I have been obsessed with them since their 2020 Elvis-officiated Las Vegas wedding turned In-N-Out stop — wedding dress and veil included — and I think that is the perfect anecdote to get you familiar with the couple.

Harbour and Allen’s late-19th-century Italianate style brownstone — located in Brooklyn’s lush Carroll Gardens — was the brainchild of designer Billy Cotton and architect Ben Bischoff. However, the real visionary behind the project was Allen and her wonderfully eccentric taste.

Cotton explained how they settled on three different styles to be mixed together to create their design aesthetic: traditional English, modern Brooklyn townhouse and layered Italian, “as if they’d inherited the home from a kooky Italian nonna with fabulous taste.”

And “kooky Italian nonna” the house gave. The first room in the house to take note of is the kitchen — or, as Allen told Harbour on their first date, her “Plain English kitchen.” The natural light-littered space is complete with a wraparound breakfast nook, plum-colored check fabric upholstery and island skirts and copper pots and pans. The real focal point of the room, however, is the massive crystal chandelier with original plaster molding.

The kitchen is perhaps the most muted room of the house, with the living/garden room feeling like a step into a scene from “Alice in Wonderland.” The room totes wall-to-wall floral carpet, hand painted wallpaper depicting garden scenes, a sage green fireplace exploding with a wildflower arrangement and an emerald green, double-sided, tufted velvet sofa.
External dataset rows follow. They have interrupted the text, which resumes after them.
Calculated properties

| Formula | Space group | Case | Functional | Remark | Result |
|---|---|---|---|---|---|
| GeSc2Te4 | - | Sb substituting for Ge in a sheet, 1 in 4 | r2SCAN meta-GGA | doubtful | cell spin magnetic moment 0.991 Bohr magnetons |
| TiNbCo₄ | F-43m, no. 216 | Cr on the Nb site, 1 in 4 | GGA-PBE | doubtful | cell spin magnetic moment 7.638 Bohr magnetons |
| SiGe₁₁ | P3m1, no. 156 | Tl on the Si site, 1 in 4 | GGA-PBEsol | doubtful | cell spin magnetic moment 0.000 Bohr magnetons; maximum local spin moment 0.000 Bohr magnetons |
| Si₆C₅Ge | R3, no. 146 | neutral vacancy on the C sublattice (site 3 of 3), 24-atom cell | GGA-PBE | doubtful: the moment doesn't fit the electron count, so bands are partly filled on this k-mesh | cell spin magnetic moment 1.071 Bohr magnetons; maximum local spin moment 0.090 Bohr magnetons |
| ordered In₀.₅Al₀.₅N | P3m1, no. 156 | neutral vacancy on the Al sublattice, 36-atom cell | WC | - | cell spin magnetic moment 2.945 Bohr magnetons; maximum local spin moment 0.593 Bohr magnetons |
| GaAl2PAs2 | P3m1 | neutral P interstitial, 24-atom cell | GGA-PBEsol | doubtful: the moment doesn't fit the electron count, so bands are partly filled on this k-mesh | cell spin magnetic moment 0.554 Bohr magnetons; maximum local spin moment 0.076 Bohr magnetons |
| zhangpeishanite (BaFCl) | - | S on the Cl site, 1 in 8 | DFT-LDA | - | cell spin magnetic moment 1 Bohr magnetons; maximum local spin moment 0.844 Bohr magnetons |
| WMoSSe₃ | P3m1, no. 156 | neutral Mo on the S site, 24-atom cell | rev-vdW-DF2 | - | cell spin magnetic moment 2 Bohr magnetons; maximum local spin moment 1.568 Bohr magnetons |
| KSrCO3F | P-6m2 | N substituting for O, 1 in 18 | GGA-PBEsol | - | cell spin magnetic moment 1 Bohr magnetons; maximum local spin moment 0.327 Bohr magnetons |
| Mg₅ZnO₆ | Amm2, no. 38 | Au on the Mg site (site 3 of 5), 1 in 20 | PBEsol+D3(BJ) | - | cell spin magnetic moment 1 Bohr magnetons; maximum local spin moment 0.425 Bohr magnetons |
| HfZrGe₂O₈ | I-4, no. 82 | Sb on the Ge site (site 2 of 2), 1 in 4 | GGA-PBEsol | - | cell spin magnetic moment 0.905 Bohr magnetons; maximum local spin moment 0.219 Bohr magnetons |
| Ge5SiN8 | I-4 | neutral N vacancy (next to 3 Ge), 28-atom cell | AM05 | doubtful: the moment doesn't fit the electron count, so bands are partly filled on this k-mesh | cell spin magnetic moment 0.831 Bohr magnetons; maximum local spin moment 0.254 Bohr magnetons |
| CdMnTi₂O₆ | Pc, no. 7 | neutral Ti on the Cd site, 40-atom cell | r2SCAN meta-GGA | not the ground state | cell spin magnetic moment 21.92 Bohr magnetons; maximum local spin moment 4.120 Bohr magnetons |
| InAl₆P₅As₂ | Imm2, no. 44 | neutral vacancy on the Al sublattice (site 2 of 6), 28-atom cell | GGA-PBEsol | doubtful | cell spin magnetic moment 0.130 Bohr magnetons; maximum local spin moment 0.024 Bohr magnetons |
| monoclinic Na₂CO₃ | - | B on the C site, 25% B | revTPSS | - | cell spin magnetic moment 1.008 Bohr magnetons; maximum local spin moment 0.252 Bohr magnetons |
| HfS₂ | - | Sb on the S site in a sheet, 12.5% Sb | DFT-LDA | doubtful | cell spin magnetic moment 0.000 Bohr magnetons; maximum local spin moment 0.000 Bohr magnetons |
| Sn2SSe3 | P-3m1 | Nb substituting for Sn (next to 6 Se), 25% Nb | DFT-LDA | doubtful | cell spin magnetic moment 0.094 Bohr magnetons; maximum local spin moment 0.058 Bohr magnetons |
| SrSi6N8 | Imm2 | C substituting for N (site 1 of 3), 6.25% C | GGA-PBEsol | - | cell spin magnetic moment 1 Bohr magnetons; maximum local spin moment 0.325 Bohr magnetons |
| KBe₂BO₃F₂ | R32, no. 155 | N on the O site, 1 in 12 | GGA-PBE | - | cell spin magnetic moment 1 Bohr magnetons; maximum local spin moment 0.402 Bohr magnetons |
| Sb₂Se₃ | - | Ge on the Sb site (6-fold site) in a sheet, 12.5% Ge | r2SCAN meta-GGA | - | cell spin magnetic moment 1 Bohr magnetons; maximum local spin moment 0.174 Bohr magnetons |
| KBa₄Sb₃O | Fmmm, no. 69 | La on the Ba site, 1 in 16 | GGA-PBE | - | cell spin magnetic moment 1 Bohr magnetons; maximum local spin moment 0.061 Bohr magnetons |
| Lu₃InN₄ | C2/m, no. 12 | neutral N interstitial, 32-atom cell | r2SCAN meta-GGA | - | cell spin magnetic moment 1 Bohr magnetons; maximum local spin moment 0.181 Bohr magnetons |
| In2GaAlN4 | Pm | C substituting for N (site 4 of 4), 1 in 16 | GGA-PBE | - | cell spin magnetic moment 0.923 Bohr magnetons; maximum local spin moment 0.208 Bohr magnetons |
| ordered GaSe₀.₅S₀.₅ | P-6m2, no. 187 | Cl on the S site, 1 in 8 | HSE03 | doubtful | cell spin magnetic moment 0.500 Bohr magnetons; maximum local spin moment 0.041 Bohr magnetons |
| FePI | Pmn2₁, no. 31 | neutral vacancy on the P sublattice, 24-atom cell | GGA-PBEsol | doubtful: the moment doesn't fit the electron count, so bands are partly filled on this k-mesh | cell spin magnetic moment 4.83 Bohr magnetons; maximum local spin moment 1.623 Bohr magnetons |
| MgGa₂O₄ | I4₁/amd, no. 141 | Cu on the Mg site, 1 in 4 | PBE+U | - | cell spin magnetic moment 1 Bohr magnetons; maximum local spin moment 0.552 Bohr magnetons |
| LiAgO | P-42m, no. 111 | neutral vacancy on the Li sublattice, 24-atom cell | r2SCAN meta-GGA | doubtful: the moment doesn't fit the electron count, so bands are partly filled on this k-mesh | cell spin magnetic moment 0.544 Bohr magnetons; maximum local spin moment 0.092 Bohr magnetons |
| β-CrPO4 | Cmcm | Sn substituting for P, 25% Sn | PBEsol+U | not the ground state | cell spin magnetic moment 11 Bohr magnetons; maximum local spin moment 2.883 Bohr magnetons |
| Zn2SiO4 | I-42d | neutral Si vacancy, 28-atom cell | GGA-PBEsol | - | cell spin magnetic moment 4 Bohr magnetons; maximum local spin moment 0.643 Bohr magnetons |
| ordered Ge₀.₅Si₂.₅N₄ | I-4, no. 82 | neutral vacancy on the Si sublattice (site 2 of 2), 28-atom cell | r2SCAN meta-GGA | - | cell spin magnetic moment 4 Bohr magnetons; maximum local spin moment 0.541 Bohr magnetons |
| TiSi5C6 | P3m1 | P substituting for Si (site 1 of 5), 6.67% P | GGA-PBEsol | doubtful: the moment doesn't fit the electron count, so bands are partly filled on this k-mesh | cell spin magnetic moment 0.800 Bohr magnetons; maximum local spin moment 0.152 Bohr magnetons |
| Bi₃SbSe₃Te₃ | - | neutral vacancy on the Te sublattice (next to 5 Bi and 1 Sb) in a sheet, 20-atom cell | GGA-PBEsol | doubtful | cell spin magnetic moment 0.214 Bohr magnetons; maximum local spin moment 0.036 Bohr magnetons |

The room is whimsically-immersive maximalism done in the most elegant way.

At this point you may be thinking, “How does this big bearded man live in this house?” and to that I would say, “You have unfairly stereotyped this multifaceted man,” for this is not Harbour’s first foray into the land of AD. Harbour previously opened the doors to his flowery New York City dream loft three years ago, and if this man’s so-called “bachelor pad” is anything to go by, he has eclectic taste.

Which is why the final room I will be discussing is so special. Harbour got to take hold of the creative reins for his Parisian feeling bathroom, which meant floral-striped wallpaper, floral-bunched curtains, a pink bathtub and custom-requested swan taps for his sinks. I love a man with a confident, uninhibited love of all things flowers.